“It is completely unreasonable to expect that today’s existing operational environment will exist to enable access to archived data.”— Craig S. Mullins
In his book Database Administration: The Complete Guide to DBA Practices and Procedures, Craig Mullins discusses database archiving for long-term data retention. The author points out what’s probably the most important consideration: the archived data must be hardware and software independent. He says, “Independence is crucial because of the duration over which the archived data must exist. With a lifespan of decades (or longer) it is likely that the production system from which the data was archived will no longer exist – at least not in the same form, and perhaps not at all.”
Additionally, the author identifies the key capabilities required of a database archiving solution:
- Data must be archived at the business object level (records).
- The archive solution must be able to store a large amount of data.
- The archive must be able to manage data for very long time periods. The data will outlive the systems that generated them, and it will also outlive the media we store it on.
- To support regulatory compliance, data must remain unchanged once it is archived.
- The archive requires metadata to be useful.
- The database archiving solution must enable query retrieval of the archived data in a meaningful format until it is discarded.
How do these recommendations stand up in the context of IBM Lotus Notes archiving?
Data and applications are bound together
The fact that a Domino NSF file contains both an application and a complete database makes the task easier at first. If you restore an NSF file, you can rest assured that the data and the application will be fully compatible. That’s one of the greatest features of Lotus Notes Domino from an archiver’s point of view.

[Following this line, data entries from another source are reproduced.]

DFT results

compound & space group & system & method & remark & result \\
\hline
Sc$_3$GaO & #221 & S$_{\mathrm{O}}$, 1 in 7 & DFT (r2SCAN) & - & DOS within ~0.4 eV of E$_F$ 0.645 states/eV per atom \\
Ba$_2$Sr$_4$TiO$_8$ & #139 & - & DFT (r2SCAN) & doubtful: the cell and its end members may not have kept one structure & formation energy referenced to the Fm-3m phases of Sr$_6$TiO$_8$ and Ba$_6$TiO$_8$ 33.33 meV atom⁻¹ \\
YRuZn$_2$(100) surface & #139 & 4.0 Å film & DFT (r2SCAN) & - & γ$_{surf}$ 1.14 J m-2 \\
Pt$_2$SSe$_3$ & #8 & atomically thin sheet, 2 layers & rVV10 & - & cleavage energy E$_{cl}$ 0.54 J m-2 \\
First-principles data

Formula & System & Theory & Remark & Quadrupole coupling C_Q of ⁷¹Ga [MHz] \\
\hline
amorphous InGaZnO4 & Ga atom (bonded to 4 O at 1.80 to 1.85 Å) (the lower in coupling of 2 such), defect-free, quenched sample 5 & HSE06 on r²SCAN geometries & such values missed their lab check; a learned potential made the glass & 12.0 \\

On the other hand, whenever business users need to access the archived data, they will be fully dependent on Notes and Domino. For classic Notes applications, the only tool capable of displaying the record in a meaningful way is the Notes client. So you will probably want to keep the Notes client on users’ computers, even when Notes is not needed in day-to-day activities. Would you rather use a web browser with Domino? That too is a safe way to go, but it comes with a drawback: you will likely lose the document layout and probably much of the context of the original record.
To sum it up, if we archive Notes data as NSF files, we will also need a functional Notes and Domino system to use for future record retrievals. And as IT professionals, we should ask ourselves if – and how much – we could rely on IBM Notes/Domino and the proprietary NSF format for long-term data archiving.
Record retrieval without DB restore
What’s the alternative? Exporting content out of Notes databases to an open standard repository sounds like a no-brainer. This kind of approach brings a number of benefits, but let’s focus on this one from the business user’s point of view: easy access to archived data without the need to restore an entire monolithic database to its old operational environment. That’s the real gain – by using an open standard repository, historical records will be accessible without requiring a lot of manual intervention. And this will further guarantee a reduced flow of requests to the IT.
Importance of data in context
As a document-based system, Notes ensures that data are handled as whole business objects or records, and these can be readily transformed into a different format suitable for long-term archiving. However, a complete archive must additionally include the context and the relationships of the records. This is because if the data context is not available in an archive, important pieces of information will be missing, so users might be unable to reference one record to another.
In Notes, this data and information context includes document hierarchies and links, as well as metadata. On top of that, the original document layout is also an important and integral part of the record, and should therefore be preserved as well. An ideal archiving solution is thus one which ensures that both the data and the data context are preserved and remain unchanged once saved in a new archiving environment.
Rising importance of database archiving
Finally, it is definitely worth repeating that database archiving will become more prevalent over time. Archived data will probably outlive our existing applications, platforms and storage media – perhaps even ourselves. We should make our plans accordingly.
To sum up, let’s see what to think about if you are looking at preserving historical data from Notes and Domino applications:
- INDEPENDENCE: Data and content need to be detached from the original applications and platform.
- DATA IN CONTEXT: Retained documents need to be accessible in a meaningful format. Views, categories, document hierarchies, and links should be preserved, as should document layouts.
- LONG-TERM ARCHIVAL: Do not expect that today’s operational environment will exist tomorrow to enable access to archived data.